I dashed back to Bryan's, and Dave (who has an injuried eye--he might startle you if you weren't expecting it--he makes up for that disfigurement with a quick smile and laugh; I like the guy...and I appreciate it when God places physically non-perfect people in my path. He continues to teach me not to judge by outward apperances or get 'grossed out' because someone has something wrong with them. I just hope Dave didn't see the reaction I had when I first saw him...I fail miserably on this front and I am ashamed of myself for it.) loaded roll #2. I strapped it in like Jose had shown me and left again.
After unloading that one, I headed out again...after filling a five gallon bucket three times and carrying it around 100 yards to make sure Snip had water. The pump is no longer pumping water--even though it was sitting there and running! I have to do some research on that. (If anybody reading this has any idea what might be the problem, contact me! Please...I'm totally lost on this front. :})
At Smith's I picked up another 14 50 lb. sacks of pellets and one of chick feed...I was going to get 4 bags of mineral too...but they were out. Drummer Dude, Redneck 1 (who I hadn't realized was so short! It's been a while since I've seen him) and Redneck 3 loaded my truck. Redneck 3 seems to be a real nice kid--he smiles an awful lot...

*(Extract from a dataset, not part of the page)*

favoured", "150 to 275 °C": "unlimited growth, with solid C favoured", "300 °C": "unlimited growth, with solid C favoured; the precursor by itself deposits more if its residues can form Mo2C", "325 °C": "unlimited growth, with solid C favoured; the precursor by itself deposits more if its residues can form MoO2", "350 to 375 °C": "unlimited growth, with solid C favoured; the precursor by itself deposits more if its residues can form Mo2C", "400 to 650 °C": "unlimited growth, with solid C favoured"}, "°C": [100, 150, 200, 250, 300, 350, 400], "Mo in a cycle": [0.041, 1.5, 18, 260, 3400, 16000, 7900], "Mo from the precursor alone, with no sink for its carbon": [0.051, 3.7, 85, 1500, 250, 3100, 11000], "the same if its residues can form solids": [0.051, 3.8, 95, 1700, 4500, 6600, 6100], "Mo from the precursor alone, if its residues can form solids, and its carbon graphite, with no barrier": [0.051, 3.8, 95, 1700, 4500, 6600, 6100], "still_changing_in_the_last_cycle": "100 °C", "C left in broken ligands by its first dose": [0, 0.57, 4.8, 4.8, 4.7, 4.6, 7.1], "at_125_°C_where_the_cycles_give_no_growth": {"left_on_each_nm2": {"H*": 12, "O*": 6.2, "I*": 5.5, "C2*": 4.0}, "most_limiting_step": "CO* → CO(g), in the dose and purge of Mo(CO)6. Its barrier on the bare face is 1.97 eV. Made ten times faster both ways, it raises the growth a few cycles later from 0.07 to 0.18, the most of 3 tried that pile up no residue. Over the last 20 of 200 more cycles the mean growth is 0.12 with that haste, and 0.049 without."}}, "r²SCAN+rVV10": {"outcomes": {"50 to 100 °C": "no growth of Mo, with solid C favoured", "125 to 175 °C": "no growth of Mo, with solid MoC favoured", "200 to 325 °C": "unlimited growth, with solid C favoured", "350 to 375 °C": "unlimited growth, with solid C favoured; the precursor by itself deposits more if its residues can form Mo2C", "400 °C": "unlimited growth, with solid C favoured; the precursor by itself deposits more if its residues can form MoO2", "425 °C": "unlimited growth, with solid C favoured; the precursor by itself deposits more if its residues can form Mo2C", "450 to 650 °C": "unlimited growth, with solid C favoured"}, "°C": [100, 150, 200, 250, 300, 350, 400], "Mo in a cycle": [0.0077, 0.012, 1.6, 10, 240, 2700, 20000], "Mo from the precursor alone, with no sink for its carbon": [0, 0.17, 6.6, 100, 1400, 5900, 3300], "the same if its residues can form solids": [0, 0.17, 7.0, 120, 1600, 14000, 6800], "Mo from the precursor alone, if its residues can form solids, and its carbon graphite, with no barrier": [0, 0.17, 7.0, 120, 1600, 14000, 6800], "still_changing_in_the_last_cycle": "100 to 125 °C", "C left in broken ligands by its first dose": [0, 0, 0.64, 4.8, 4.7, 4.7, 4.6], "at_175_°C_where_the_cycles_give_no_growth": {"left_on_each_nm2": {"H*": 13, "O*": 5.8, "I*": 5.6, "C2*": 4.2}, "most_limiting_step": "Mo(CO)2* → Mo(CO)* + CO*, in the dose and purge of Mo(CO)6. Its barrier on the bare face is 0.55 eV. Made ten times faster both ways, it raises the growth a few cycles later from 0.069 to 0.2, the most of 5 tried that pile up no residue. Over the last 20 of 200 more cycles the mean growth is 0.18 with that haste, and 0.065 without."}}, "optB88-vdW": {"outcomes": {"50 to 100 °C": "no growth of Mo, with solid C favoured", "125 to 225 °C": "unlimited growth, with solid C favoured", "250 °C": "unlimited growth, with solid C favoured; the precursor by itself deposits more if its residues can form Mo2C", "275 to 300 °C": "unlimited growth, with solid C favoured; the precursor by itself deposits more if its residues can form MoO2", "325 to 375 °C": "unlimited growth, with solid C favoured; the precursor by itself deposits more if its residues can form Mo2C", "400 to 650 °C": "unlimited growth, with solid C favoured"}, "°C": [100, 150, 200, 250, 300, 350, 400], "Mo in a cycle": [0.088, 13, 310, 3800, 10000, 6100, 7400], "Mo from the precursor alone, with no sink for its carbon": [0.4, 14, 390, 2400, 180, 2100, 12000], "the same if its residues can form solids": [0.38, 16, 430, 6400, 8100, 17000, 8300], "Mo from the precursor alone, if its residues can form solids, and its carbon graphite, with no barrier": [0.38, 16, 430, 6400, 8100, 17000, 8300], "still_changing_in_the_last_cycle": "75 °C", "C left in broken ligands by its first dose": [0.79, 3.9, 4.8, 4.7, 4.6, 7.0, 7.0], "at_100_°C_where_the_cycles_give_no_growth": {"left_on_each_nm2": {"H*": 13, "O*": 6.5, "I*": 5.5, "C2*": 3.6}, "most_limiting_step": "CO* → CO(g), in the dose and purge of Mo(CO)6. Its barrier on the bare face is 1.91 eV. Made ten times faster both ways, it raises the growth a few cycles later from 0.086 to 0.19, the most of 3 tried that pile up no residue. Over the last 20 of 200 more cycles the mean growth is 0.19 with that haste, and 0.075 without."}}, "RPBE": {"outcomes": {"50 to 100 °C": "unlimited growth, with solid C favoured", "125 to 225 °C": "unlimited growth, with solid Mo2C favoured", "250 °C": "unlimited growth, with solid Mo2C favoured; the precursor by itself deposits more if its residues can form Mo2C", "275 °C": "unlimited growth, with solid C favoured; the precursor by itself deposits more if its residues can form Mo2C", "300 °C": "unlimited growth, with solid C favoured", "325 °C": "unlimited growth, with solid Mo2C favoured", "350 to 375 °C": "unlimited growth, with solid C favoured", "400 to 650 °C": "unlimited growth, with solid Mo2C favoured"}, "°C": [100, 150, 200, 250, 300, 350, 400], "Mo in a cycle": [300, 5800, 14000, 97, 18, 7.3, 7.5], "Mo from the precursor alone, with no sink for its carbon": [450, 6600, 81, 30, 27, 86, 410], "the same if its residues can form solids": [450, 6900, 140, 48, 24, 13, 8.2], "Mo from the precursor alone, if its residues can form solids, and its carbon graphite, with no barrier": [450, 6900, 140, 48, 24, 13, 8.2], "C left in broken ligands by its first dose": [0.11, 2.0, 1.9, 4.4, 4.5, 4.2, 3.9]}, "rev-vdW-DF2, if every adsorbate crowds every other": {"50 °C": "no growth of Mo, with solid C favoured", "75 to 100 °C": "no growth of Mo, with solid MoC favoured", "125 to 275 °C": "unlimited growth, with solid C favoured", "300 °C": "unlimited growth, with solid C favoured; the precursor by itself deposits more if its residues can form Mo2C", "325 °C": "unlimited growth, with solid C favoured; the precursor by itself deposits more if its residues can form MoO2", "350 to 375 °C": "unlimited growth, with solid C favoured; the precursor by itself deposits more if its residues can form Mo2C", "400 to 650 °C": "unlimited growth, with solid C favoured"}, "rev-vdW-DF2, if a metal atom can join or leave the film with one halogen, as at a kink": {"50 °C": "no growth of Mo, with solid C favoured", "75 to 125 °C": "no growth of Mo, with solid MoC favoured", "150 to 275 °C": "unlimited growth, with solid C favoured", "300 °C": "unlimited growth, with solid C favoured; the precursor by itself deposits more if its residues can form Mo2C", "325 °C": "unlimited growth, with solid C favoured; the precursor by itself deposits more if its residues can form MoO2", "350 to 375 °C": "unlimited growth, with solid C favoured; the precursor by itself deposits more if its residues can form Mo2C", "400 to 650 °C": "unlimited growth, with solid C favoured"}}, "one_simulated_cycle": {"about": "Cycle 20 of rev-vdW-DF2's simulation at 150 °C, on each nm². Only the largest amounts are given.", "doses": [{"dose": "Mo(CO)6", "gases_given_off_less_taken_up": {"CO(g)": 8.7, "Mo(CO)6(g)": -1.5, "H2(g)": 1.1}, "left_after_its_purge": {"I*": 6.4, "H*": 5.6, "C2*": 4.4, "O*": 4.4}}, {"dose": "CH3CH2I", "gases_given_off_less_taken_up": {"H2(g)": 0.96, "CO(g)": 0.1, "CH3CH2I(g)": -0.017, "C2H4(g)": 0.0081}, "left_after_its_purge": {"I*": 6.4, "C2*": 4.4, "O*": 4.4, "H*": 3.8}}, {"dose": "H2", "gases_given_off_less_taken_up": {"H2(g)": -2.0}, "left_after_its_purge": {"H*": 7.8, "I*": 6.4, "C2*": 4.4, "O*": 4.4}}], "atoms_still_piling_up_in_each_cycle": {"C": 0.018, "I": 0.017}}, "simulated_window_up_to_400_°C": {"rev-vdW-DF2": "none", "r²SCAN+rVV10": "none", "optB88-vdW": "none", "RPBE": "none", "agreement": "No functional has one.", "rev-vdW-DF2, if every adsorbate crowds every other": "none", "rev-vdW-DF2, if a metal atom can join or leave the film with one halogen, as at a kink": "none"}}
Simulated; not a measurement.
{"series": "on several surfaces: first Zr(NMe₂)₄ binds at X–H and loses NMe₂ as HNMe₂; and in this step NH₃ replaces the grafted group's NMe₂ with NH₂, releasing HNMe₂", "what_changes": "the surface", "about": "These values are gathered from the members' own records, and the series may have further members that aren't given here. A pair of members is compared in the methods that have both. The methods disagree on it if two put it in opposite orders, each by more than any stated margin, and it's otherwise too close to tell if one is within that margin. Signs are counted likewise. A percentage is null where the mean size is within the margin. Agreement between methods doesn't show that they're right.", "quantities": [{"quantity": "the largest rise on the whole way from the reactants to the products, any desorption included, in eV", "methods_and_checks": ["Plane-wave PAW DFT on slabs in the DFT code, with no zero-point terms. A learned potential proposed the structures, r²SCAN+rVV10 converged them, and any other method is a single point on those. This sort of step missed our check against measurements. Against 4 measured apparent activation energies, of silanes with silica's OH and of water with Al–CH₃, with zero-point terms added, r²SCAN+rVV10 was off by 0.27 eV on average (31% of their mean size), and too low in 2. On the same structures the error was 0.26 eV (30%) in HSE06-D3(BJ), 0.28 eV (33%) in rev-vdW-DF2, 0.48 eV (56%) in RPBE. Of 5 differences over 0.3 eV between those cases, r²SCAN+rVV10 had the right sign in 3, and was off by 0.45 eV (55%) on average. One reference was measured in supercritical CO₂, and one is our slope through two measured rates. No barrier of a metal precursor, or on a nitride, was checked. As a rough test of energies, one molecule's ligand exchanges in r²SCAN+rVV10 released this share of a whole cycle's measured heat, which includes the film's condensation: 72% for Al₂O₃. RPBE has no dispersion term, so can put a state that dispersion binds, as it does a large adsorbed molecule, far too high. The methods' agreement is therefore also counted without it. A value “on a cluster” is a hybrid's on the slab, corrected to the named method on a cluster that is cut from it, and so isn't independent of that hybrid's."], "members": [{"member": "α-cristobalite SiO₂(101) with 4.9 single silanols per nm²", "note": "Its own record lists a doubt.", "r²SCAN+rVV10": 1.09, "CCSD(T) on a cluster": 1.21, "HSE06-D3(BJ)": 1.15, "rev-vdW-DF2": 1.09, "RPBE": 1.25, "ωB97M-V": 1.2}, {"member": "β-Si₃N₄(0001) with 6.0 NH₂ and 6.0 NH per nm²", "note": "Its own record lists a doubt.", "r²SCAN+rVV10": 0.95, "CCSD(T) on a cluster": 1.11, "HSE06-D3(BJ)": 1.04, "rev-vdW-DF2": 0.93, "RPBE": 1.23, "ωB97M-V": 1.13}], "agreement": {"margin": 0.03, "all methods but CCSD(T) on a cluster and RPBE": {"on_each_member's_sign": {"agree": 2, "disagree": 0}, "on_each_pair's_order": {"agree": 1, "disagree": 0}}, "all methods": {"on_each_member's_sign": {"agree": 2, "disagree": 0}, "on_each_pair's_order": {"agree": 0, "disagree": 0, "too_close_to_tell": 1}}, "HSE06-D3(BJ) against r²SCAN+rVV10": {"on_each_member's_sign": {"agree": 2, "disagree": 0}, "on_each_pair's_order": {"agree": 1, "disagree": 0}, "mean_difference": 0.075, "mean_absolute_difference_as_percent_of_the_mean_size": 7.4, "mean_absolute_difference_in_changes_between_members_as_percent_of_their_mean_size": 21.4}, "rev-vdW-DF2 against r²SCAN+rVV10": {"on_each_member's_sign": {"agree": 2, "disagree": 0}, "on_each_pair's_order": {"agree": 1, "disagree": 0}, "mean_difference": -0.01, "mean_absolute_difference_as_percent_of_the_mean_size": 1.0, "mean_absolute_difference_in_changes_between_members_as_percent_of_their_mean_size": 14.3}, "ωB97M-V against r²SCAN+rVV10": {"on_each_member's_sign": {"agree": 2, "disagree": 0}, "on_each_pair's_order": {"agree": 1, "disagree": 0}, "mean_difference": 0.145, "mean_absolute_difference_as_percent_of_the_mean_size": 14.2, "mean_absolute_difference_in_changes_between_members_as_percent_of_their_mean_size": 50.0}, "CCSD(T) on a cluster against r²SCAN+rVV10": {"on_each_member's_sign": {"agree": 2, "disagree": 0}, "on_each_pair's_order": {"agree": 1, "disagree": 0}, "mean_difference": 0.14, "mean_absolute_difference_as_percent_of_the_mean_size": 13.7, "mean_absolute_difference_in_changes_between_members_as_percent_of_their_mean_size": 28.6}, "RPBE against r²SCAN+rVV10": {"on_each_member's_sign": {"agree": 2, "disagree": 0}, "on_each_pair's_order": {"agree": 0, "disagree": 0, "too_close_to_tell": 1}, "mean_difference": 0.22, "mean_absolute_difference_as_percent_of_the_mean_size": 21.6, "mean_absolute_difference_in_changes_between_members_as_percent_of_their_mean_size": 85.7}}}, {"quantity": "the adsorption energy, in eV", "methods_and_checks": ["Plane-wave PAW DFT on slabs in the DFT code, with no zero-point terms. A learned potential proposed the structures, r²SCAN+rVV10 converged them, and any other method is a single point on those. This sort of step missed our check against measurements. Against 4 measured apparent activation energies, of silanes with silica's OH and of water with Al–CH₃, with zero-point terms added, r²SCAN+rVV10 was off by 0.27 eV on average (31% of their mean size), and too low in 2. On the same structures the error was 0.26 eV (30%) in HSE06-D3(BJ), 0.28 eV (33%) in rev-vdW-DF2, 0.48 eV (56%) in RPBE. Of 5 differences over 0.3 eV between those cases, r²SCAN+rVV10 had the right sign in 3, and was off by 0.45 eV (55%) on average. One reference was measured in supercritical CO₂, and one is our slope through two measured rates. No barrier of a metal precursor, or on a nitride, was checked. As a rough test of energies, one molecule's ligand exchanges in r²SCAN+rVV10 released this share of a whole cycle's measured heat, which includes the film's condensation: 72% for Al₂O₃. RPBE has no dispersion term, so can put a state that dispersion binds, as it does a large adsorbed molecule, far too high. The methods' agreement is therefore also counted without it. A value “on a cluster” is a hybrid's on the slab, corrected to the named method on a cluster that is cut from it, and so isn't independent of that hybrid's."], "members": [{"member": "α-cristobalite SiO₂(101) with 4.9 single silanols per nm²", "note": "Its own record lists a doubt.", "r²SCAN+rVV10": -0.76, "CCSD(T) on a cluster": -0.79, "HSE06-D3(BJ)": -0.64, "rev-vdW-DF2": -0.63, "RPBE": -0.02, "ωB97M-V": -0.76}, {"member": "β-Si₃N₄(0001) with 6.0 NH₂ and 6.0 NH per nm²", "note": "Its own record lists a doubt.", "r²SCAN+rVV10": -0.7, "CCSD(T) on a cluster": -0.63, "HSE06-D3(BJ)": -0.7, "rev-vdW-DF2": -0.63, "RPBE": -0.32, "ωB97M-V": -0.65}], "agreement": {"margin": 0.03, "all methods but CCSD(T) on a cluster and RPBE": {"on_each_member's_sign": {"agree": 2, "disagree": 0}, "on_each_pair's_order": {"agree": 0, "disagree": 1}}, "all methods": {"on_each_member's_sign": {"agree": 1, "disagree": 0, "too_close_to_tell": 1}, "on_each_pair's_order": {"agree": 0, "disagree": 1}}, "HSE06-D3(BJ) against r²SCAN+rVV10": {"on_each_member's_sign": {"agree": 2, "disagree": 0}, "on_each_pair's_order": {"agree": 0, "disagree": 1}, "mean_difference": 0.06, "mean_absolute_difference_as_percent_of_the_mean_size": 8.2, "mean_absolute_difference_in_changes_between_members_as_percent_of_their_mean_size": 200.0}, "rev-vdW-DF2 against r²SCAN+rVV10": {"on_each_member's_sign": {"agree": 2, "disagree": 0}, "on_each_pair's_order": {"agree": 0, "disagree": 0, "too_close_to_tell": 1}, "mean_difference": 0.1, "mean_absolute_difference_as_percent_of_the_mean_size": 13.7, "mean_absolute_difference_in_changes_between_members_as_percent_of_their_mean_size": 100.0}, "ωB97M-V against r²SCAN+rVV10": {"on_each_member's_sign": {"agree": 2, "disagree": 0}, "on_each_pair's_order": {"agree": 1, "disagree": 0}, "mean_difference": 0.025, "mean_absolute_difference_as_percent_of_the_mean_size": 3.4, "mean_absolute_difference_in_changes_between_members_as_percent_of_their_mean_size": 83.3}, "CCSD(T) on a cluster against r²SCAN+rVV10": {"on_each_member's_sign": {"agree": 2, "disagree": 0}, "on_each_pair's_order": {"agree": 1, "disagree": 0}, "mean_difference": 0.02, "mean_absolute_difference_as_percent_of_the_mean_size": 6.8, "mean_absolute_difference_in_changes_between_members_as_percent_of_their_mean_size": 166.7}, "RPBE against r²SCAN+rVV10": {"on_each_member's_sign": {"agree": 1, "disagree": 0, "too_close_to_tell": 1}, "on_each_pair's_order": {"agree": 0, "disagree": 1}, "mean_difference": 0.56, "mean_absolute_difference_as_percent_of_the_mean_size": 76.7, "mean_absolute_difference_in_changes_between_members_as_percent_of_their_mean_size": 600.0}}}, {"quantity": "the reaction energy, in eV", "methods_and_checks": ["Plane-wave PAW DFT on slabs in the DFT code, with no zero-point terms. A learned potential proposed the structures, r²SCAN+rVV10 converged them, and any other method is a single point on those. This sort of step missed our check against measurements. Against 4 measured apparent activation energies, of silanes with silica's OH and of water with Al–CH₃, with zero-point terms added, r²SCAN+rVV10 was off by 0.27 eV on average (31% of their mean size), and too low in 2. On the same structures the error was 0.26 eV (30%) in HSE06-D3(BJ), 0.28 eV (33%) in rev-vdW-DF2, 0.48 eV (56%) in RPBE. Of 5 differences over 0.3 eV between those cases, r²SCAN+rVV10 had the right sign in 3, and was off by 0.45 eV (55%) on average. One reference was measured in supercritical CO₂, and one is our slope through two measured rates. No barrier of a metal precursor, or on a nitride, was checked. As a rough test of energies, one molecule's ligand exchanges in r²SCAN+rVV10 released this share of a whole cycle's measured heat, which includes the film's condensation: 72% for Al₂O₃. RPBE has no dispersion term, so can put a state that dispersion binds, as it does a large adsorbed molecule, far too high. The methods' agreement is therefore also counted without it. A value “on a cluster” is a hybrid's on the slab, corrected to the named method on a cluster that is cut from it, and so isn't independent of that hybrid's."], "members": [{"member": "α-cristobalite SiO₂(101) with 4.9 single silanols per nm²", "note": "Its own record lists a doubt.", "r²SCAN+rVV10": -0.03, "HSE06-D3(BJ)": -0.04, "rev-vdW-DF2": -0.02, "RPBE": -0.36, "ωB97M-V": -0.03}, {"member": "β-Si₃N₄(0001) with 6.0 NH₂ and 6.0 NH per nm²", "note": "Its own record lists a doubt.", "r²SCAN+rVV10": -0.03, "HSE06-D3(BJ)": -0.03, "rev-vdW-DF2": -0.03, "RPBE": -0.38, "ωB97M-V": -0.02}], "agreement": {"margin": 0.03, "all methods but RPBE": {"on_each_member's_sign": {"agree": 0, "disagree": 0, "too_close_to_tell": 2}, "on_each_pair's_order": {"agree": 0, "disagree": 0, "too_close_to_tell": 1}}, "all methods": {"on_each_member's_sign": {"agree": 0, "disagree": 0, "too_close_to_tell": 2}, "on_each_pair's_order": {"agree": 0, "disagree": 0, "too_close_to_tell": 1}}, "HSE06-D3(BJ) against r²SCAN+rVV10": {"on_each_member's_sign": {"agree": 0, "disagree": 0, "too_close_to_tell": 2}, "on_each_pair's_order": {"agree": 0, "disagree": 0, "too_close_to_tell": 1}, "mean_difference": -0.005, "mean_absolute_difference_as_percent_of_the_mean_size": null, "mean_absolute_difference_in_changes_between_members_as_percent_of_their_mean_size": null}, "rev-vdW-DF2 against r²SCAN+rVV10": {"on_each_member's_sign": {"agree": 0, "disagree": 0, "too_close_to_tell": 2}, "on_each_pair's_order": {"agree": 0, "disagree": 0, "too_close_to_tell": 1}, "mean_difference": 0.005, "mean_absolute_difference_as_percent_of_the_mean_size": null, "mean_absolute_difference_in_changes_between_members_as_percent_of_their_mean_size": null}, "ωB97M-V against r²SCAN+rVV10": {"on_each_member's_sign": {"agree": 0, "disagree": 0, "too_close_to_tell": 2}, "on_each_pair's_order": {"agree": 0, "disagree": 0, "too_close_to_tell": 1}, "mean_difference": 0.005, "mean_absolute_difference_as_percent_of_the_mean_size": null, "mean_absolute_difference_in_changes_between_members_as_percent_of_their_mean_size": null}, "RPBE against r²SCAN+rVV10": {"on_each_member's_sign": {"agree": 0, "disagree": 0, "too_close_to_tell": 2}, "on_each_pair's_order": {"agree": 0, "disagree": 0, "too_close_to_tell": 1}, "mean_difference": -0.34, "mean_absolute_difference_as_percent_of_the_mean_size": null, "mean_absolute_difference_in_changes_between_members_as_percent_of_their_mean_size": null}}}]}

I got to our place, swept out the garage (I remembered Mama! :D), unloaded six of the bags of pellets and left again. I got over here, unloaded feed, chased calves, filled up Snip's water tank a bit more (the cows can get water out of the creek, so I'm not too worried about them), got something to drink myself, fed cows with Katherine's help, then fed Snip, the cats (I only saw Shadow), and the chicks. By now I was really hungry...three measely prunes at 2:30 don't exactly qualify as a filling snack and it was almost 6.
We (the first shift, Katherine, Granddaddy, and I) ate shortly after I came in. I really tried not to shovel...something I'm really bad at when I'm starving. And that pretty much sums up my day...it was busy, exciting, and even distressing to some extent...I have to figure out what to do about the pump...but I'll worry about that tomorrow!
Until next time, enjoy laughing at (and with) me!
The hen coop is well underway. We didn't finish today because we ran out of wire and I thought we'd wait and ask Mama a few questions before we continued. Anyway, here are the pictures from today's adventure.
What we started with...
My tape measure doesn't have a lock swtich on it, so I have to improvise. :)
We cut four strips of wire that were roughly 12.5 or 13 feet long...
Then we laid them out like this over the 'ridge' pipe...
And wired them down...
This was probably the trickiest part. Katie gamely undertook to hold the 12' 2" PVC ridge poll up while I wired it to the top of the triangle. She managed to get this really good shot of herself after I had the first end wired.
Wiring the opposite end.
For me, this was the most uncomfortable part...I'm fine up a ladder so long as it has NO wiggle. Here it was a tad jiggly, so I had Katherine steady it for me. She's terrible cute with her glasses on the top of her head!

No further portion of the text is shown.